The DLL contains a reflective loader, which is taken from Stephen Fewer's great Reflective DLL Injection implementation. We are, however, not injecting into another process at the moment, but only reflectively loading the DLL in a shared memory segment, simply because this comes with the advantage of writing the implant as a DLL instead of shellcode.

While starting the executable at the victim site doesn't require anything else, the C&C server expects two files:

• The DLL (initial_stage).
• A command file, telling the victim what to do when it calls.

This can be accomplished by simply placing the houdini_dll.dll and a command.json file in the C&C server's working directory. The command.json will be re-read each time the client contacts the server for a new task.

The format of this file is:

{"command": "command_identifier", "payload": "potential payload, base64 encoded"}

The supported commands at the moment are:

• execute_this: Executes the given cmd and returns the result.
• load_shellcode: Loads the given shellcode in a separate shared memory segment; Will remain unmapped (and hence hidden) until explicitly instructed to be executed.
• run_shellcode: Maps the shellcode temporarily, executes it, and unmaps it afterwards. The shellcode remains loaded (but unmapped) after execution, and can be re-executed without having to load the shellcode again.
• reveal_data: Maps the DLL and shellcode (if loaded) for the configured amount of time (default: 60 seconds). This command is only for testing/analysis purposes. See the YARA section later.

Some example command.json files are provided in the cnc_server folder.

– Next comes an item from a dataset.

Output of a DFT surrogate for materials that may not exist (not simulated directly):

When KAs7S25 (space group P1) is calculated with ML-r2SCAN+rVV10, the cv at 298 K is 0.534 J/(g K). We ran ML-r2SCAN+rVV10 on AgSb4Se7 (space group Cmmm, No. 65) and found that its cv at 298 K is 0.254 J/(g K). When BeSiY (space group P4/nmm, No. 129) is calculated with ML-r²SCAN, the cv at 298 K is 0.501 J/(g K). We ran ML-r2SCAN+U on ScSe2 (space group I4/m, No. 87) and found that its cv at 298 K is 0.353 J/(g K).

The steps to e.g. load and execute a custom shellcode is as follows:

# start houdini.exe at the victim

# start cnc_server.py at the server
python3 cnc_server.py

cp command.json_loadshell command.json

# Wait for client to fetch and load the payload. The log message on the server should say something like: 
# [+] Received some data from client:
# Shellcode loaded successfully.

# Now we can instruct the victim to execute our shellcode:
cp command.json_runshell command.json

The DLL and the example shellcode each contain a unique token, which can be detected with the tokens.yar YARA rule file, as long as they are currently mapped:

• The DLL: BLACKHAT_USA_2020_what.the.eyes.see.and.the.ears.hear..the.mind.believes_BLACKHAT_USA_2020
• The Shellcode: AAAAAAAAAAAAAAAAAA_what.the.eyes.see.and.the.ears.hear..the.mind.believes_AAAAAAAAAAAAAAAAAA

The tokens should, however, only be detectable in one of the following cases:

• As long as a MessageBox is shown.
• When using the reveal_data command.
• When we are lucky and catch the memory while being mapped (e.g. when the DLL/shellcode is currently executed).

Otherwise, the memory should be hidden and a YARA scan shouldn't have a hit. If you experience otherwise, let me know ;-) (bhusa2020 at f-block.org)

To detect and dump the hidden memory despite being hidden, try the Volatility3/Rekall plugins: memory_subversion_detection

To adjust some central configuration options, use the houdini.h header file (e.g. the C&C server address). The pre-built binaries are trying to reach the C&C server at: http://192.168.56.1:8000 There is also a debug version of the controller and DLL (houdini.debug.exe and houdini_dll.debug.dll), which will print most of the stuff going on at the cmd line, and also uses MessageBoxes. For Debug builds see also houdini.h.

• Minimizing the memory footprint (see below).
• Making Houdini injectable.

Despite the communication between client and server being encrypted, there are still identifyable artifacts in memory, which should be cleaned by erasing them after usage.

But more important: While the DLL and shellcode are hidden, the controller, which loads the DLL and un/rehides it, still is detectable. One way to minimize that would be erasing all code from the controller during runtime, except the part for the un/rehiding.

A better way would, however, be using the cool trick from Joseph Lospinoso's Gargoyle: A timer and a ROP chain to unhide and execute the DLL and by that, getting rid of the controller.